The right side of the amp hosts the remaining USB3 port, a power switch and power LED, and the Bluetooth indicator. The power switch is a little hard to find in good light and almost impossible to find without good lighting. I’m going to paint a white dot on mine. There is a strap button on the left side of the amp.
There is a rudimentary guitar tuner bult into the preset/Select button setup. Bluetooth setup is pretty obvious and basic. I love the guitar volume control and, since it is an infinite rotary control, it beeps at you when you’re at max volume. The chassis is wrapped in a removeable black rubber-like sleeve that is easy to grip, but does disguise some of the buttons in poor lighting. The back of the amp is brilliantly covered in an even more rubbery base which nicely couples the amp to a floor or table, restricting the speaker disbursement by half (hemispheric) and providing a theoretical 3dB boost over leaving the amp suspended or even on edge. I like to put the amp at my feet when I’m playing with friends (who are mostly on acoustic guitars) and full-up the amp is pretty much a perfect match, volume-wise, with the other instruments in the room.

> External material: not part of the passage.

0.0105, "electrons": "34 σ, 36 π, 16 δ, 4 φ", "spin": 0, "S²": 0.0, "highest_filled_level_eV": -4.49, "dipole_D": 0.25, "spin_in_other_methods": {"Hartree–Fock": 2}, "next_configuration_eV": 0.71, "starts_tried": 14}, {"distance_Å": 1.0, "screening": 0.00728, "electrons": "34 σ, 36 π, 16 δ, 4 φ", "spin": 0, "S²": 0.0, "highest_filled_level_eV": -4.59, "dipole_D": 0.96, "starts_tried": 16}, {"distance_Å": 1.1, "screening": 0.00509, "electrons": "34 σ, 36 π, 16 δ, 4 φ", "spin": 0, "S²": 0.0, "highest_filled_level_eV": -3.67, "dipole_D": 0.96, "spin_in_other_methods": {"Hartree–Fock": 2}, "next_configuration_eV": 0.03, "starts_tried": 23}, {"distance_Å": 1.2, "screening": 0.00352, "electrons": "35 σ, 36 π, 15 δ, 4 φ", "spin": 2, "S²": 2.01, "highest_filled_level_eV": -4.0, "dipole_D": -0.87, "spin_in_other_methods": {"Hartree–Fock": 6}, "next_configuration_eV": 0.1, "starts_tried": 41}, {"distance_Å": 1.3, "screening": 0.0023, "electrons": "36 σ, 36 π, 14 δ, 4 φ", "spin": 0, "S²": 1.0, "highest_filled_level_eV": -4.89, "dipole_D": -0.48, "spin_in_other_methods": {"LDA": 2, "PBE0": 2, "ωB97M-V": 2, "Hartree–Fock": 2, "MP2": 2, "CCSD(T)": 2}, "next_configuration_eV": 0.8, "starts_tried": 39}, {"distance_Å": 1.4, "screening": 0.00139, "electrons": "36 σ, 36 π, 14 δ, 4 φ", "spin": 0, "S²": 1.01, "highest_filled_level_eV": -4.86, "dipole_D": 0.13, "spin_in_other_methods": {"LDA": 2, "PBE0": 2, "ωB97M-V": 2, "Hartree–Fock": 2, "MP2": 2, "CCSD(T)": 2}, "next_configuration_eV": 0.81, "starts_tried": 35}, {"distance_Å": 1.5, "screening": 0.000737, "electrons": "36 σ, 36 π, 14 δ, 4 φ", "spin": 0, "S²": 1.01, "highest_filled_level_eV": -4.72, "dipole_D": 0.52, "spin_in_other_methods": {"LDA": 2, "PBE0": 2, "ωB97M-V": 2, "Hartree–Fock": 2, "MP2": 2, "CCSD(T)": 2}, "next_configuration_eV": 0.83, "starts_tried": 37}, {"distance_Å": 1.6, "screening": 0.000262, "electrons": "36 σ, 36 π, 14 δ, 4 φ", "spin": 0, "S²": 1.01, "highest_filled_level_eV": -4.72, "dipole_D": 0.81, "spin_in_other_methods": {"LDA": 2, "PBE0": 2, "ωB97M-V": 2, "Hartree–Fock": 2, "MP2": 2, "CCSD(T)": 2}, "next_configuration_eV": 0.84, "starts_tried": 41}, {"distance_Å": 1.8, "screening": -0.000298, "electrons": "36 σ, 36 π, 14 δ, 4 φ", "spin": 0, "S²": 1.01, "highest_filled_level_eV": -4.95, "dipole_D": 1.34, "spin_in_other_methods": {"LDA": 2, "PBE0": 2, "ωB97M-V": 2, "Hartree–Fock": 4, "CCSD(T)": 2}, "next_configuration_eV": 0.36, "starts_tried": 42}, {"distance_Å": 2.0, "screening": -0.000526, "electrons": "35 σ, 37 π, 14 δ, 4 φ", "spin": 4, "S²": 6.05, "highest_filled_level_eV": -4.1, "dipole_D": 2.96, "spin_in_other_methods": {"LDA": 2, "PBE0": 2, "ωB97M-V": 2, "CCSD(T)": 2}, "next_configuration_eV": 0.17, "starts_tried": 38}]}, "convergence_with_the_basis": [{"distance_Å": 0.4, "r²SCAN_eV": {"double_zeta": 3253.2, "triple_zeta": 3222.8, "quadruple_zeta": 3218.6}, "triple_over_quadruple_in_%": 0.1}, {"distance_Å": 0.8, "r²SCAN_eV": {"double_zeta": 328.7, "triple_zeta": 323.0, "quadruple_zeta": 321.9}, "triple_over_quadruple_in_%": 0.3}, {"distance_Å": 1.3, "r²SCAN_eV": {"double_zeta": 30.88, "triple_zeta": 30.11, "quadruple_zeta": 29.88}, "triple_over_quadruple_in_%": 0.8}, {"distance_Å": 1.6, "r²SCAN_eV": {"double_zeta": 3.101, "triple_zeta": 2.788, "quadruple_zeta": 2.72}, "triple_over_quadruple_in_%": 2.5}], "against_VASP": {"about": "How close VASP's PAW files can come. These are other runs than those above: r²SCAN without spin and with Fermi smearing of 0.3 eV, for the pair and its atoms, so that both codes treat spin and occupations alike. The values are free energies. VASP had its PBE-made files, a cubic box of 11 Å and the stated cutoff. Its error is against PySCF with all electrons, and includes those of its frozen cores, its overlapping spheres, its cutoff and its box, and that of PySCF's basis. The box's reached 3.5% in tests with Cs, at 3 eV. VASP's error is given as a percentage only where the all-electron repulsion is over 3 eV. A null is a run that didn't converge or finish, as VASP's may not where its spheres overlap far.", "values": [{"distance_Å": 0.9, "all_electrons_eV": 196.3, "VASP_eV": {"S and W at 400 eV": 98.38, "S and W_sv at 400 eV": 145.8, "S_h and W_sv_GW at 900 eV": 182.1}, "error_in_%": {"S and W at 400 eV": -49.9, "S and W_sv at 400 eV": -25.7, "S_h and W_sv_GW at 900 eV": -7.2}}, {"distance_Å": 1.0, "all_electrons_eV": 121.1, "VASP_eV": {"S and W at 400 eV": 71.09, "S and W_sv at 400 eV": 96.38, "S_h and W_sv_GW at 900 eV": 115.3}, "error_in_%": {"S and W at 400 eV": -41.3, "S and W_sv at 400 eV": -20.4, "S_h and W_sv_GW at 900 eV": -4.8}}, {"distance_Å": 1.1, "all_electrons_eV": 75.65, "VASP_eV": {"S and W at 400 eV": 51.23,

Positive Grid has been fairly aggressive about firmware updates, including the one I downloaded and installed today (10/15/2023, the 2nd update in the month I’ve owned the amp). Updates are installed through the USB3 port via either Windows or Mac OS. So far, all of the updates have been seamless and none have caused problems (imagine that Microsoft and Apple?). The software, either on Android or iOS, is excellent and easy-to-use (essentially Bias 2). As I demonstrated in the Mini review, is insanely flexible, although you can only load 4 presets at a time you can load a lot more than that through “favorites” on the app while playing. You have 33 different amps and 43 different effects to play with and the effects range from (in this order of signal flow and grouped as described): noise gates, compressors (5) and wah (J.J Legendary), drive and overdrive (14), amplifiers (40), modulation (11) and EQ (2), delay (6), and reverb (9).
The part of any amplifier review that matters is “how does it sound?” Obviously, there isn’t a lot of bass from a tiny speaker and a passive radiator, but there is enough to create pleasant, musical guitar tones if you aren’t greedy. I wasn’t impressed with the default sounds, but it didn’t take long for me to come up with 4 that I like a lot and at least a couple dozen in my favorites pile to fall back on for other situations. As a direct-to-recording interface, the latency is close to zero and while I usually need to brighten-up the output (especially distorted amp setups) I’m pretty happy with the Go as my recording electric guitar interface, too. For $120, that is a lot of function for the buck and I’ve really upped my guitar practice time as a result.
Postscript: This past week I tried using the Go as a guitar interface for recording and online music (Sonobus) and it was terrific. I'd read some complaints that the sound was dull or artificial, but I didn't find that to be true at all. I have a couple of emulation pedals and I think the Go is at least as good and a lot more flexible.